Evidence for combs (principally, or so it appears, of Types 5 and 6) and their manufacture have been recovered from the late 8th to early 11th-century settlement and trading site of Janów Pomorski (Truso) (Jagodziński 2009; Jagodziński and Kasprzycka 1991), but we await full publication of the excavations and artefactual corpus. Elsewhere in northern Poland, comb collections from (inter alia) Szczecin, Kolobrzeg, Wolin, and Gdansk are well studied. Cnotliwy's work divides these combs into a number of small morphological classes, often along lines different from those used here, but it is nonetheless clear that our Types 5, 6, 7, and 8 are present at these sites in early (8th- to 11th-century) phases, followed by Types 9 and 13 from the later 10th and 11th centuries. Type 14a seems a persistent occurrence for a period centred on the 11th and 12th centuries. Some of these combs may have been imported, but Cnotliwy argues that a large proportion are local manufactures, and there is substantial evidence for production at settlements and urban centres between the 9th and 15th centuries (in particular at Wolin, Kolobrzeg, and Gdansk (Cnotliwy 1973, 314).

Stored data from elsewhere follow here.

## BaSr2O3 (P-3m1), 33% unlike-species pairs, P3m1 ordering
SevenNet-l3i5 (machine-learned potential) results
relative energy taking the P-3m1 atomic ordering with 33% unlike-species pairs as zero: 0.001 meV atom⁻¹

## Zr4Nb2C3N3 (P3m1)
WC results
remark: doubtful: it includes the strain energy of another functional's geometry
relative energy taking the P-3m1 atomic ordering with 33% unlike-species pairs as zero: 0.933 meV atom⁻¹

## K2NaCl3 (P-3m1), 17% unlike-species pairs, P-3m1 ordering
SevenNet-l3i5 (machine-learned potential) results
relative energy taking the P-3m1 atomic ordering with 33% unlike-species pairs as zero: 0.986 meV atom⁻¹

It is worth stopping to consider in a little more detail the important early medieval trading site of Wolin. Here, combs from the 10th and 11th centuries include Types 6, 7 and 8a/b (see Cnotliwy 1956). Ideally, this collection would be revisited, taking into account more recently excavated material, but on the basis of the published data, Type 5 combs appear to be less well represented than Types 6-8b. This is to be expected, given current thinking regarding Wolin's relatively late development into a significant player on the European stage (e.g. Sindbaek 2006). One may also note that the 10th-century levels included a number of Type 8 combs, rather than being dominated by Type 9, as we see in later Viking-Age contexts from the towns north of the Baltic Sea.